New Paper Published by Our Laboratory!
July 05, 2023
We are thrilled to announce the publication of a new research paper by our laboratory! This momentous achievement represents the culmination of hard work, dedication, and collaborative efforts from our brilliant team of researchers and scholars.
📖 Title: Investigation of Kriging-based SAEAs’ metamodel samples for computationally expensive optimization problems 👥 Authors: Mônica Valadão, André Maravilha, and Lucas Batista 📅 Journal: Evolutionary Intelligence 🔗 DOI/Link: 10.1007/s12065-023-00862-y
Check out the abstract: “Surrogate model assisted evolutionary algorithms (SAEAs) are strategies widely applied to deal with computationally expensive optimization problems (CEOPs). These methods employ metamodels to drive an evolutionary algorithm (EA) to promising design regions where new evaluations on the true-objective function must be performed.

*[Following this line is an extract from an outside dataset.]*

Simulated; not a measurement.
{"material": "amorphous Ge₀.₆Mg₀.₄O₁.₃₇N₀.₁₅ on GaN", "family": "amorphous insulators on GaN and silicon carbide", "design": {"channel": "GaN", "host": "Ge", "guest": "Mg", "share": 0.4, "nitrogen": 0.1}, "what": "one cell of amorphous Ge₀.₆Mg₀.₄O₁.₃₇N₀.₁₅", "formula": "Mg19Ge29N8O65", "method": "Quenched from the melt with the learned potential PET-MAD, which also gave the vibrations, and relaxed with its cell in r²SCAN (our DFT code). The gap with vibrations is from one snapshot, so its difference from the gap at rest is noisy. A gap is at Γ. It passes over one filled level for every 20 anions, and up to as many empty ones that are spread over fewer than ten atoms. The optical permittivity is from r²SCAN in VASP.", "check_against_measurements": {"summary": "Barriers for holes were compared with 18 photoemission values from three groups, mostly of simple oxides on GaN. A change of insulator within one group's values was 0.63 eV off, against 1.03 eV for predicting no change, but among the metal oxides alone it was hardly better than predicting no change. Barriers for electrons failed the same check (1.6 eV off, no better than no change), and oxynitrides, the interface's own dipole and the other properties are unchecked.", "properties": {"barrier for holes": {"bar": "missed, with an error in a change of 0.63 eV, where 0.5 was allowed and predicting no change gives 1.03", "least_change_taken_as_resolved": "0.65 eV"}}, "failed": {"barrier for electrons": "an error in a change of 1.63 eV, against a bar of 0.50 and 1.60 for predicting no change"}}, "known_limit": "Against 12 measured cases on GaN and SiC, ten of this method's conduction edges were within about 0.8 eV, as often high as low. MgO's was about 3 eV too low, and that of an oxide of Al and Ti 1.5 eV too high. So a change in the barrier for electrons between insulators was no better than predicting none.", "caveats": ["By our own rule, a cell is partly crystallised if its cations' strongest Bragg peak is over half a perfect crystal's. Glassy ones have 0.15 to 0.4 of it, and some lie between.", "The hybrid's gaps of these glasses can miss those of real films by about 2 eV either way. Silica's is 9.9 eV against a measured 8.9 (Afanas'ev and Stesmans, 2000), and MgO's barriers on GaN are 2.3 eV for holes and 0.1 for electrons, against a measured 1.2 and 2.8 (Supardan and colleagues, 2019)."], "quench_ps": 15.0, "partly_crystallised": false, "density_g_cm3": 3.899, "optical_permittivity_zz": 3.027, "gap_ev": {"r2scan": 2.823, "hse06": 3.962, "dielectric_dependent_pbe0": 5.517, "dielectric_dependent_pbe0_with_vibrations": 5.408}, "cations": {"Ge": {"anions_around": 4.138, "median_bond_angstrom": 1.791}, "Mg": {"anions_around": 4.789, "median_bond_angstrom": 2.039}}, "largest_force_left_ev_angstrom": 0.015, "structure_from_learned_potential": {"lattice_angstrom": [[11.666, 0.0, 0.0], [0.0, 11.666, 0.0], [0.0, 0.0, 11.666]], "sites_fractional": [["O", 0.5203, 0.4886, 0.4753], ["Mg", 0.871, 0.4683, 0.0734], ["O", 0.0272, 0.4213, 0.1218], ["Mg", 0.7331, 0.8754, 0.8707], ["Mg", 0.7076, 0.5989, 0.9175], ["Ge", 0.4038, 0.3016, 0.8149], ["Ge", 0.7164, 0.0705, 0.0371], ["O", 0.3655, 0.4292, 0.8909], ["O", 0.5343, 0.362, 0.0736], ["N", 0.1925, 0.9377, 0.4928], ["Ge", 0.4929, 0.4482, 0.3303], ["Ge", 0.5248, 0.76, 0.034], ["Mg", 0.827, 0.2025, 0.2368], ["Mg", 0.911, 0.7506, 0.6827], ["O", 0.9137, 0.5752, 0.212], ["O", 0.7427, 0.7067, 0.6592], ["Ge", 0.1889, 0.8573, 0.6314], ["O", 0.223, 0.5257, 0.0799], ["Ge", 0.6807, 0.8311, 0.6026], ["O", 0.856, 0.1039, 0.0958], ["O", 0.7874, 0.3445, 0.1632], ["Ge", 0.727, 0.2783, 0.5616], ["Ge", 0.3308, 0.8959, 0.1519], ["O", 0.0453, 0.0455, 0.9259], ["Ge", 0.3216, 0.6408, 0.5313], ["O", 0.1994, 0.953, 0.1105], ["Ge", 0.627, 0.4369, 0.7457], ["Mg", 0.7362, 0.6332, 0.2217], ["N", 0.1509, 0.6047, 0.2931], ["O", 0.8756, 0.5742, 0.9435], ["O", 0.6417, 0.7565, 0.9427], ["O", 0.7613, 0.6259, 0.3963], ["Ge", 0.6724, 0.8669, 0.2167], ["O", 0.6645, 0.9217, 0.7184], ["O", 0.7405, 0.4184, 0.8516], ["O", 0.8362, 0.3332, 0.475], ["O", 0.5809, 0.9392, 0.3063], ["Ge", 0.655, 0.4111, 0.1398], ["O", 0.4553, 0.8955, 0.0664], ["O", 0.3623, 0.2935, 0.5328], ["N", 0.7859, 0.8884, 0.4943], ["O", 0.5937, 0.7385, 0.175], ["Ge", 0.1558, 0.6016, 0.7276], ["Ge", 0.4162, 0.432, 0.5771], ["Mg", 0.9831, 0.3874, 0.5707], ["Mg", 0.3248, 0.2482, 0.247], ["O", 0.9583, 0.3191, 0.7214], ["Mg", 0.6604, 0.6014, 0.5374], ["O", 0.7231, 0.2495, 0.722], ["O", 0.2842, 0.2331, 0.758], ["O", 0.4, 0.5334, 0.2491], ["O", 0.4687, 0.3046, 0.308], ["Ge", 0.4667, 0.2233, 0.0602], ["O", 0.9841, 0.243, 0.29], ["Mg", 0.3349, 0.0653, 0.7772], ["Ge", 0.0848, 0.2987, 0.185], ["Mg", 0.4827, 0.8335, 0.395], ["O", 0.7074, 0.928, 0.0849], ["O", 0.738, 0.1039, 0.3331], ["O", 0.7596, 0.1183, 0.5729], ["O", 0.7007, 0.4425, 0.6133], ["O", 0.9257, 0.6878, 0.529], ["O", 0.2999, 0.0738, 0.938], ["Ge", 0.2521, 0.4057, 0.9949], ["Ge", 0.8383, 0.3115, 0.8049], ["O", 0.4845, 0.2102, 0.9077], ["O", 0.7952, 0.7973, 0.2663], ["O", 0.6332, 0.4759, 0.2769], ["O", 0.4047, 0.5785, 0.6473], ["O", 0.4181, 0.0795, 0.4471], ["O", 0.1932, 0.3421, 0.2744], ["Mg", 0.4175, 0.5877, 0.8278], ["O", 0.4208, 0.1294, 0.1719], ["N", 0.3573, 0.7171, 0.4055], ["O", 0.8853, 0.8022, 0.8644], ["Ge", 0.9667, 0.1506, 0.0006], ["Ge", 0.9653, 0.6877, 0.9197], ["O", 0.5706, 0.7683, 0.5216], ["O", 0.2707, 0.9185, 0.7327], ["Ge", 0.8039, 0.0397, 0.4534], ["N", 0.9642, 0.0555, 0.4402], ["O", 0.5921, 0.2435, 0.499], ["N", 0.4952, 0.3609, 0.703], ["O", 0.719, 0.0505, 0.8918], ["O", 0.7048, 0.5376, 0.0767], ["Ge", 0.4639, 0.1847, 0.555], ["Ge", 0.0683, 0.5725, 0.1655], ["O", 0.3202, 0.2942, 0.0757], ["Mg", 0.0625, 0.651, 0.4427], ["Ge", 0.8472, 0.76, 0.4183], ["Ge", 0.0357, 0.9231, 0.4754], ["Ge", 0.2843, 0.0186, 0.402], ["O", 0.483, 0.1069, 0.6809], ["O", 0.9963, 0.8158, 0.3768], ["O", 0.1362, 0.3615, 0.9185], ["Mg", 0.1352, 0.3235, 0.7612], ["Ge", 0.2994, 0.645, 0.2799], ["O", 0.294, 0.4936, 0.4893], ["O", 0.0321, 0.8784, 0.6257], ["Ge", 0.1768, 0.0664, 0.0107], ["O", 0.1332, 0.4662, 0.6726], ["N", 0.1908, 0.6983, 0.6003], ["O", 0.5835, 0.5633, 0.809], ["O", 0.0148, 0.489, 0.4457], ["O", 0.3516, 0.9313, 0.298], ["Ge", 0.0589, 0.1747, 0.4081], ["Mg", 0.5592, 0.1119, 0.2822], ["O", 0.1952, 0.1249, 0.3417], ["O", 0.0682, 0.6794, 0.0358], ["O", 0.2502, 0.6307, 0.8375], ["Mg", 0.8676, 0.4853, 0.3734], ["O", 0.3018, 0.7457, 0.1593], ["O", 0.0983, 0.2753, 0.507], ["Mg", 0.2527, 0.6714, 0.0031], ["Mg", 0.1621, 0.4203, 0.4176], ["Mg", 0.654, 0.0872, 0.7305], ["O", 0.8832, 0.2591, 0.938], ["O", 0.0258, 0.6621, 0.7788], ["O", 0.4226, 0.6719, 0.9762], ["O", 0.6232, 0.1583, 0.1114], ["N", 0.0922, 0.1802, 0.088]]}, "structure_after_r2scan": {"lattice_angstrom": [[11.664, -0.041, -0.268], [-0.041, 11.716, 0.126], [-0.268, 0.126, 11.603]], "sites_fractional": [["O", 0.5187, 0.488, 0.4767], ["Mg", 0.8619, 0.4708, 0.0695], ["O", 0.0221, 0.4286, 0.1182], ["Mg", 0.737, 0.879, 0.8709], ["Mg", 0.7042, 0.6106, 0.9147], ["Ge", 0.4049, 0.2997, 0.8134], ["Ge", 0.7102, 0.0725, 0.0386], ["O", 0.3668, 0.4257, 0.886], ["O", 0.5308, 0.3628, 0.0705], ["N", 0.1983, 0.9354, 0.4916], ["Ge", 0.4951, 0.4484, 0.3304], ["Ge", 0.5245, 0.7647, 0.0329], ["Mg", 0.823, 0.2055, 0.2367], ["Mg", 0.9168, 0.7578, 0.6821], ["O", 0.9068, 0.5796, 0.2091], ["O", 0.7496, 0.707, 0.6634], ["Ge", 0.1976, 0.854, 0.6316], ["O", 0.2331, 0.519, 0.0765], ["Ge", 0.6861, 0.8309, 0.6029], ["O", 0.8513, 0.1035, 0.1018], ["O", 0.7833, 0.3497, 0.164], ["Ge", 0.7295, 0.276, 0.5622], ["Ge", 0.3301, 0.8952, 0.1509], ["O", 0.0346, 0.0401, 0.9324], ["Ge", 0.3188, 0.6383, 0.5338], ["O", 0.1976, 0.955, 0.114], ["Ge", 0.629, 0.4358, 0.7461], ["Mg", 0.7348, 0.6384, 0.2196], ["N", 0.1503, 0.6007, 0.2927], ["O", 0.8704, 0.581, 0.9424], ["O", 0.639, 0.7651, 0.9418], ["O", 0.7598, 0.6286, 0.3973], ["Ge", 0.6694, 0.8701, 0.2226], ["O", 0.6692, 0.9226, 0.7148], ["O", 0.7451, 0.4136, 0.8531], ["O", 0.8324, 0.3357, 0.4742], ["O", 0.5809, 0.9372, 0.3126], ["Ge", 0.6502, 0.4164, 0.1395], ["O", 0.4499, 0.8955, 0.0636], ["O", 0.3638, 0.2931, 0.525], ["N", 0.7932, 0.8884, 0.4986], ["O", 0.5927, 0.7416, 0.1768], ["Ge", 0.1526, 0.6007, 0.7283], ["Ge", 0.4147, 0.4306, 0.5757], ["Mg", 0.9852, 0.3883, 0.5679], ["Mg", 0.3253, 0.2459, 0.2471], ["O", 0.9567, 0.3161, 0.7195], ["Mg", 0.6634, 0.6019, 0.5397], ["O", 0.724, 0.2456, 0.721], ["O", 0.2837, 0.2328, 0.752], ["O", 0.4028, 0.5392, 0.2505], ["O", 0.471, 0.3065, 0.3054], ["Ge", 0.467, 0.2213, 0.064], ["O", 0.9845, 0.2463, 0.2833], ["Mg", 0.3371, 0.0652, 0.7793], ["Ge", 0.084, 0.3028, 0.1778], ["Mg", 0.4802, 0.8305, 0.396], ["O", 0.6981, 0.9317, 0.0898], ["O", 0.7383, 0.1047, 0.3347], ["O", 0.7701, 0.1187, 0.5746], ["O", 0.7021, 0.4419, 0.6154], ["O", 0.9301, 0.6869, 0.5329], ["O", 0.2885, 0.0728, 0.9346], ["Ge", 0.2572, 0.4037, 0.9922], ["Ge", 0.8404, 0.3098, 0.8038], ["O", 0.4802, 0.2039, 0.9112], ["O", 0.796, 0.8017, 0.2686], ["O", 0.6346, 0.4771, 0.2779], ["O", 0.4066, 0.575, 0.6487], ["O", 0.4206, 0.0805, 0.4449], ["O", 0.1952, 0.3419, 0.2706], ["Mg", 0.4195, 0.5856, 0.8284], ["O", 0.423, 0.1266, 0.1772], ["N", 0.3537, 0.7156, 0.4081], ["O", 0.8892, 0.8069, 0.8637], ["Ge", 0.9603, 0.1436, 0.0058], ["Ge", 0.966, 0.6892, 0.9192], ["O", 0.5746, 0.7665, 0.5217], ["O", 0.2848, 0.9131, 0.7335], ["Ge", 0.81, 0.0406, 0.4566], ["N", 0.9688, 0.0557, 0.4372], ["O", 0.5937, 0.2373, 0.4988], ["N", 0.4967, 0.3575, 0.7026], ["O", 0.7169, 0.0503, 0.8936], ["O", 0.6983, 0.5431, 0.074], ["Ge", 0.4643, 0.1852, 0.5543], ["Ge", 0.0566, 0.5769, 0.1685], ["O", 0.3217, 0.2878, 0.0741], ["Mg", 0.0618, 0.6507, 0.4427], ["Ge", 0.8486, 0.761, 0.421], ["Ge", 0.0411, 0.9236, 0.4734], ["Ge", 0.2867, 0.0165, 0.3992], ["O", 0.4831, 0.106, 0.6822], ["O", 0.9978, 0.815, 0.3781], ["O", 0.1373, 0.3568, 0.9178], ["Mg", 0.1348, 0.3206, 0.7609], ["Ge", 0.2984, 0.6435, 0.2802], ["O", 0.2876, 0.4924, 0.4921], ["O", 0.0414, 0.8798, 0.6257], ["Ge", 0.1717, 0.0688, 0.0122], ["O", 0.125, 0.4671, 0.6738], ["N", 0.191, 0.6965, 0.6007], ["O", 0.5849, 0.5613, 0.806], ["O", 0.0101, 0.4901, 0.4391], ["O", 0.3528, 0.9287, 0.299], ["Ge", 0.0622, 0.1761, 0.4037], ["Mg", 0.5594, 0.1105, 0.2924], ["O", 0.1959, 0.1252, 0.3407], ["O", 0.0691, 0.6769, 0.0395], ["O", 0.2528, 0.6273, 0.8378], ["Mg", 0.8573, 0.4841, 0.3733], ["O", 0.3017, 0.7448, 0.1584], ["O", 0.0984, 0.2778, 0.5027], ["Mg", 0.2587, 0.6641, 0.0041], ["Mg", 0.1569, 0.4239, 0.4077], ["Mg", 0.6547, 0.0858, 0.7298], ["O", 0.8808, 0.2539, 0.9391], ["O", 0.0275, 0.6643, 0.7818], ["O", 0.4273, 0.6692, 0.9769], ["O", 0.622, 0.1605, 0.1118], ["N", 0.0897, 0.18, 0.0889]]}, "run_times": ["r²SCAN and HSE06 on the channel's crystal in our DFT code (4 atoms): 11 s on 16 vCPUs (Intel Xeon).", "melt, quench and vibrations of the glass with PET-MAD, 6 runs (121 atoms): 3,193 to 3,471 s each on 4 vCPUs (AMD EPYC).", "r²SCAN relaxation of the glass in our DFT code, 6 runs (121 atoms): 292 to 993 s each on 16 vCPUs (AMD EPYC, Intel Xeon).", "levels of the glass in our DFT code, once with HSE06 and twice with dielectric-dependent PBE0, 6 runs (121 atoms): 410 to 2,894 s each on 16 vCPUs (AMD EPYC, Intel Xeon).", "melt and quench of the insulator on the channel with PET-MAD, 10 runs (303 atoms): 1,592 to 7,774 s each on 16 vCPUs (AMD EPYC).", "r²SCAN relaxation of the stack in our DFT code, 10 runs (393 atoms): 361 to 806 s each on 16 vCPUs (AMD EPYC, Intel Xeon)."]}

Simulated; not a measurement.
{"formula": "Eu2AlH7", "space_group": "C2/c", "property": "relaxed structure and formation energy", "method": {"name": "r²SCAN", "program": "dft", "known_error": "On compounds other than oxides and halides in our tests, it missed measured formation enthalpies by 0.06 eV per atom and volumes by 1.6% on average. Its competing phases and elements may have used any of our builds. Put on one zero, their energies agreed within 0.13 meV per atom in nine of ten, but about one magnetic run in fifty ended in another state."}, "notes": ["A learned potential took the relaxation's first steps, and DFT finished it. No distortion of lower symmetry was looked for, except any that an order of spins or orbitals brings, so the crystal may be unstable against one.", "The hull is built from a list of measured and predicted phases of these elements, in the same method. Most of those were relaxed by a learned potential and then loosely by DFT, which in a few left the potential's cell as it was.", "The formation energy leaves out zero-point energy, which matters with so much hydrogen.", "A label such as Eu1 counts that element's sites, in the structure's order.", "The formation energy is relative to distorted bcc Eu (antiferromagnetic in r²SCAN), fcc Al and H₂ molecules.", "Our list of phases has no other structure of this formula, so none was compared.", "r²SCAN can make the volume of a compound of divalent Eu 5% too small.", "r²SCAN can choose the wrong magnetic order, or give one to a crystal that really has none."], "values": {"formation_energy_eV_per_atom": -0.505, "energy_above_hull_meV_per_atom": 0, "cohesive_energy_eV_per_atom": 2.94, "band_gap_eV": 0.47, "gap_is_direct": false, "least_direct_gap_eV": 0.49, "density_g_per_cm3": 5.05, "volume_Å3_per_atom": 11.1, "magnetic_order": "ferromagnetic", "kind_of_order_is_decided_in_this_method": true, "net_moment_μB_per_formula_unit": 14.0, "dimensions_of_bonding": 3, "is_polar": false, "nearest_neighbours_Å": {"Al–H": 1.71, "Eu–H": 2.36}, "neighbours": {"Eu1": "11 H at 2.42 to 2.68 Å, 4 Al at 3.17 to 3.41 Å and 3 Eu (1 at 3.84, 1 at 3.87 and 1 at 3.92 Å)", "Eu2": "10 H at 2.36 to 2.72 Å, 3 Al (1 at 3.08, 1 at 3.39 and 1 at 3.44 Å) and 4 Eu at 3.83 to 4.02 Å", "Al": "6 H at 1.71 to 1.81 Å and 3 Eu (1 at 3.08, 1 at 3.17 and 1 at 3.20 Å) [AlH₆ octahedron, angles 83 to 99°]", "H1": "4 Eu (1 at 2.38, 1 at 2.44 and 2 at 2.47 Å)", "H2, H4, H6 and H7": "1 Al at 1.71 to 1.81 Å and 3 Eu at 2.42 to 2.68 Å", "H3": "1 Al at 1.73 Å and 2 Eu at 2.48 Å", "H5": "1 Al at 1.73 Å and 3 Eu (1 at 2.36, 1 at 2.42 and 1 at 2.72 Å)"}, "lowest_mixture_of_other_formulas": [{"formula": "EuAlH5", "space_group": "P2_12_12_1", "share_of_atoms": 0.7, "formation_energy_eV_per_atom": -0.405, "structure_is_by_analogy": true}, {"formula": "EuH2", "space_group": "Pnma", "share_of_atoms": 0.3, "formation_energy_eV_per_atom": -0.683, "structure_is_from": "the Materials Project"}], "energy_above_that_mixture_meV_per_atom": -17}, "structure": {"cell": {"a": 13.266, "b": 9.534, "c": 7.785, "beta": 115.54}, "sites": [["Eu", "8f", 0.0937, 0.1733, 0.0193], ["Eu", "8f", 0.1366, 0.4292, 0.4779], ["Al", "8f", 0.1724, 0.1475, 0.6894], ["H", "8f", 0.0596, 0.4001, 0.1285], ["H", "8f", 0.072, 0.0395, 0.702], ["H", "8f", 0.0849, 0.1776, 0.4516], ["H", "8f", 0.0939, 0.2914, 0.7252], ["H", "8f", 0.2323, 0.2391, 0.3333], ["H", "8f", 0.2402, 0.0014, 0.6636], ["H", "8f", 0.2461, 0.3572, 0.0703]], "relaxed_in": "r²SCAN", "before_relaxation": {"source": "a guess, made by putting other elements into another crystal's structure, and relaxing or resizing it with learned potentials", "space_group": "C2/c", "cell": {"a": 13.204, "b": 9.551, "c": 7.806, "beta": 115.39}, "sites": [["Eu", "8f", 0.0943, 0.1735, 0.0196], ["Eu", "8f", 0.1389, 0.4277, 0.4802], ["Al", "8f", 0.1713, 0.1477, 0.689], ["H", "8f", 0.0592, 0.4013, 0.1288], ["H", "8f", 0.0709, 0.0394, 0.6997], ["H", "8f", 0.0858, 0.1773, 0.4516], ["H", "8f", 0.0937, 0.2915, 0.7246], ["H", "8f", 0.232, 0.2407, 0.3326], ["H", "8f", 0.2401, 0.0013, 0.665], ["H", "8f", 0.2468, 0.3568, 0.0717]]}}, "notes_on_the_results": {"notes": ["Through its 11 H, Eu1 shares faces with 2 Eu and 2 Al, edges with 6 Eu and 2 Al, and corners with 3 Eu. Through its 10 H, Eu2 shares faces with 1 Eu and 1 Al, edges with 9 Eu and 2 Al, and a corner with 1 Eu. Through its 6 H, Al shares faces with 3 Eu, and edges with 4 Eu.", "The relaxed crystal is itself among the listed phases, one built by analogy with a form of Sr₂AlH₇.", "The band gap is indirect, from a point near k = (0.11, 0, −0.5) to Γ. Both edges of the gap belong to the majority spin. The least direct gap within one spin lies at Γ. r²SCAN puts europium's filled 4f states too high, so the real gap may be much wider than r²SCAN's. Here k is in the reciprocal axes of the conventional cell."]}, "run_times": {"relaxation_and_ground_state": ["The learned potential PET-OMat, first guess at the structure, which DFT may not use (40 atoms): 11 s on 4 vCPUs (AMD EPYC).", "r²SCAN single point, 26 runs (spin-polarised): from 6 s (40 atoms, 30 k-points, light settings) to 71 s (40 atoms, 80 k-points) on 16 vCPUs, summing to 13 min.", "r²SCAN relaxation (40 atoms, 48 k-points, spin-polarised, 6 steps): 21 s on 16 vCPUs (AMD EPYC).", "r²SCAN single point with band energies, 3 runs (40 atoms, 96 k-points, spin-polarised): from 37 s (bands at 8 k-points) to 2.9 min (bands at 98 k-points) on 16 vCPUs (Intel Xeon), summing to 4.2 min.", "Together these used 4.8 vCPU-hours."]}}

To do this, SAEAs are required to handle the challenge of training a metamodel to improve its predictions. The reliability of a metamodel is strongly related to the samples used for its training. Despite this, several SAEAs are proposed without concern about the sampling strategy employed. The ideal situation is to obtain a sample not far away from the solutions predicted on the metamodel. In this sense, the contribution/novelty of this paper regards an investigative study to compare five strategies for defining the metamodel sample in a proposed SAEA Framework (SAEA/F). The SAEA/F uses a one-dimensional Ordinary Kriging (OK) metamodel, and an expected improvement (EI) merit function is applied to define on which solutions to spend the budget of true-function evaluation. In this investigation, each strategy is incorporated into SAEA/F and then used to solve a set of analytical functions of single-objective optimization problems. The computational results suggest that two of the five sampling strategies stand out the best. The first strategy chooses those solutions with the lowest distance to the centroid of the population of solutions, and the second selects the newest solutions evaluated on true-objective function. The results highlight the potential of these approaches for solving expensive optimization problems since they speed up the algorithm convergence to improved solutions.”
You can access the full paper through the provided DOI/link, and we encourage you to read, share, and engage with the research.
Once again, we express our gratitude to everyone who played a part in making this publication a reality. We remain committed to advancing scientific knowledge and look forward to sharing more exciting research from our laboratory in the future!